Notice The faster-bulk plug-in aggregates bulk write requests in batches before it writes data to shards. Therefore, we recommend that you do not use this plug-in in latency-sensitive scenarios.
  • Test environment
    • Node configuration: 3 data nodes and 2 independent client nodes. Each node offers 16 vCPUs and 64 GiB of memory.
    • Dataset: nyc_taixs provided by Rally in open source Elasticsearch. The size of a single document is 650 bytes.
    • Parameter setting: The apack.fasterbulk.combine.interval parameter is set to 200ms.
    • Translog status: Tests are performed in each of the synchronous and asynchronous states.
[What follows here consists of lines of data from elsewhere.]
## MgBe8Cd2Te7O4 in I-4
ML-r2SCAN+rVV10 results
estimated band gap: 2.16 eV

## AlPO4 (10−12) (berlinite type)–K (110) interface
ML-r2SCAN+rVV10 results
remark: this method failed a lab check
work of separation: 0.52 J/m²

## Mg4Ta2O9 in P-3c1, magnesium self-interstitial, at the chemical potential limit most favorable to the defect
ML-r2SCAN with HSE06 band edges results
remark: further charges may be stable
formation energy with Fermi level in mid gap: -0.61 eV

## Ca4MgSi2N6 in Fddd, carbon replacing nitrogen
ML-HSE06 hybrid DFT results
remark: further charges may be stable
transition level above valence band (+1/0): 0.07 eV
crystal & symmetry & functional & photovoltaic efficiency limit of a 0.5 μm film from direct optical transitions [%] \\
\hline
Mn₃Ga₂Re₃O₁₄ & C2/m, No. 12 & ML-r2SCAN+U shifted to the HSE06 gap & 24.6 \\
B₁₄H₁₆N₂O₂ & P2₁, No. 4 & ML-r2SCAN+rVV10 shifted to the HSE06 gap & 0.0 \\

Estimates, from a fitted model

# ML-estimated index of refraction; ML-estimated volume per atom V₀ [Å³ per atom]; ML-estimated formation enthalpy [eV atom⁻¹]
Rb6SbSe3Cl21: 1.89 28.7 -1.3
Co0.98Fe0.01Sn0.97Zr0.0376Ti0.0024Gd2O6: 2.08 12.39 -2.8
TbLuO3 (Pnma): 2.04 13.63 -3.9
TiGa6Ag14Se16S2: 2.79 23.9 -0.44
BaMgMo2O6: 0.995 11.96 -2.5
Hg2SiH2S5: 2.36 20.4 -0.39
Zn4TeO7: 1.95 11.23 -1.6
Na2H2SO5: 1.46 11.37 -1.7
SrCa6O16.85Se0.15P4: 1.67 12.99 -3.3
Sr6Mg7F26: 1.40 13.37 -4.0
Ti(WO4)2: 1.93 16.56 -2.5
Te(SnO2)2: 2.22 16.62 -1.5
NaRbSO4: 1.50 14.95 -2.1
Ba1.84La0.16FeSbO6: 2.16 13.72 -2.5
gallium metaphosphate (GaP3O9): 1.57 13.34 -2.4
Gd3Y4Sc3O15: 2.00 13.53 -3.9
In0.12Ga0.88As: 3.45 23.2 -0.39
SmInS3: 2.84 22.0 -1.5
Zr3Sn2(PbO3)5: 2.43 14.16 -2.3
Na12Sr3B4I2O14: 1.63 15.56 -2.3
Hg2AlSbF4: 2.20 18.01 -2.1
rubidium tetrathioarsenate (Rb3AsS4) (Pnma): 1.87 31.2 -1.1
Na0.8K0.2Li2AsO4: 1.59 11.83 -2.1
FeCu2NiO4: 2.93 10.80 -1.2
Rb6CuCl8: 1.54 32.0 -1.9
PbZr0.3Ge0.7O3: 2.21 14.93 -2.0
LiBe4SbO7: 1.77 8.39 -2.7
Zn2Bi2H2S5O21: 1.78 12.03 -1.5
Ba(AsO3)2: 1.77 13.83 -2.0
Er3HgGe2As5: 3.91 22.3 -0.78
CaBr2(H2O)2: 1.68 15.29 -1.5
SiPt2H2O5: 2.10 11.41 -1.3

# A fitted model's guesses for real and hypothetical materials

* amorphous Y81H19 (2.230 g/cm3): ML-r2SCAN+rVV10 (remark: a learned potential made the glass) formation energy -0.1 eV/atom
* amorphous Ni49Zn27Bi24 oxynitride with 50% N: ML-r2SCAN with HSE06's shift (remark: a learned potential made the glass; this method failed a lab check) estimated Tauc gap 2.3 eV
* ordered KMgSb0.5P0.5 (space group P4mm): ML-r2SCAN+rVV10 estimated band gap 1.7 eV
* TlGe3CrO9 (space group P-6c2), at 300 K: ML-r2SCAN isotopically pure lattice thermal conductivity 3 W/(m K)
* NiV2MoO9 (space group C2/m): ML-r2SCAN+U (remark: without LO-TO splitting) highest zone-center phonon frequency 1024 cm⁻¹
* magnesium thiogallate (space group P3): ML-r2SCAN static dielectric constant 8
* Li2PdSe2 (space group Immm): ML-DD-RSH-CAM with spin-orbit coupling estimated band gap 1.7 eV
* FeB3Pd2 (space group Pmmm): ML-r2SCAN estimated band gap 0.0 eV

If the index.translog.durability parameter is set to request, translogs are in the synchronous state. If the index.translog.durability parameter is set to async, translogs are in the asynchronous state.
  • Test results
    Translog status Write performance of an open source Elasticsearch cluster without faster-bulk (document/s) Write performance of an Alibaba Cloud Elasticsearch cluster with faster-bulk (document/s) Improved By
    Synchronous 182,314 226,242 23%
    Asynchronous 218,732 241,060 10%
  • Test conclusion

    The write performance is improved in both the synchronous state (default state) and asynchronous state after the faster-bulk plug-in is used. In the synchronous state, the write performance is improved by 23%.

Prerequisites

  • An Alibaba Cloud Elasticsearch V6.7.0 cluster is created.
    For more information, see Create an Alibaba Cloud Elasticsearch cluster.
    Note Only Alibaba Cloud Elasticsearch V6.7.0 clusters of the Standard or Advanced Edition support the faster-bulk plug-in.
  • The faster-bulk plug-in is installed.

    For more information, see Install and remove a built-in plug-in. After the plug-in is installed, the bulk request aggregation feature is disabled by default. Before you use this plug-in, enable this feature.

Enable the bulk request aggregation feature

  1. Log on to the Kibana console of your Alibaba Cloud Elasticsearch cluster.
    For more information, see Log on to the Kibana console.
  2. In the left-side navigation pane, click Dev Tools.
  3. On the Console tab of the page that appears, run the following command to enable the bulk request aggregation feature:
    PUT _cluster/settings
    {
       "transient" : {
          "apack.fasterbulk.combine.enabled":"true"
       }
    }
    Note You can also use the cURL tool or a third-party visualizer to run the preceding command.

Configure the maximum request size and aggregation interval

Run the following command to configure the maximum request size and aggregation interval. If the total size of bulk requests or the aggregation interval on a single data node reaches the configured threshold, the system writes data to shards.
PUT _cluster/settings
{
   "transient" : {
      "apack.fasterbulk.combine.flush_threshold_size":"1mb",
      "apack.fasterbulk.combine.interval":"50"
   }
}
  • apack.fasterbulk.combine.flush_threshold_size: the maximum size of bulk requests. Default value: 1mb.
  • apack.fasterbulk.combine.interval: the maximum interval at which bulk requests are aggregated. Default value: 50. Unit: ms.
Note To process highly concurrent bulk requests and prevent the requests from blocking the write queue, you can increase the maximum request size or aggregation interval based on your business requirements.

Disable the bulk request aggregation feature

Run the following command to disable the bulk request aggregation feature:
PUT _cluster/settings
{
   "transient" : {
      "apack.fasterbulk.combine.enabled":"false"
   }
}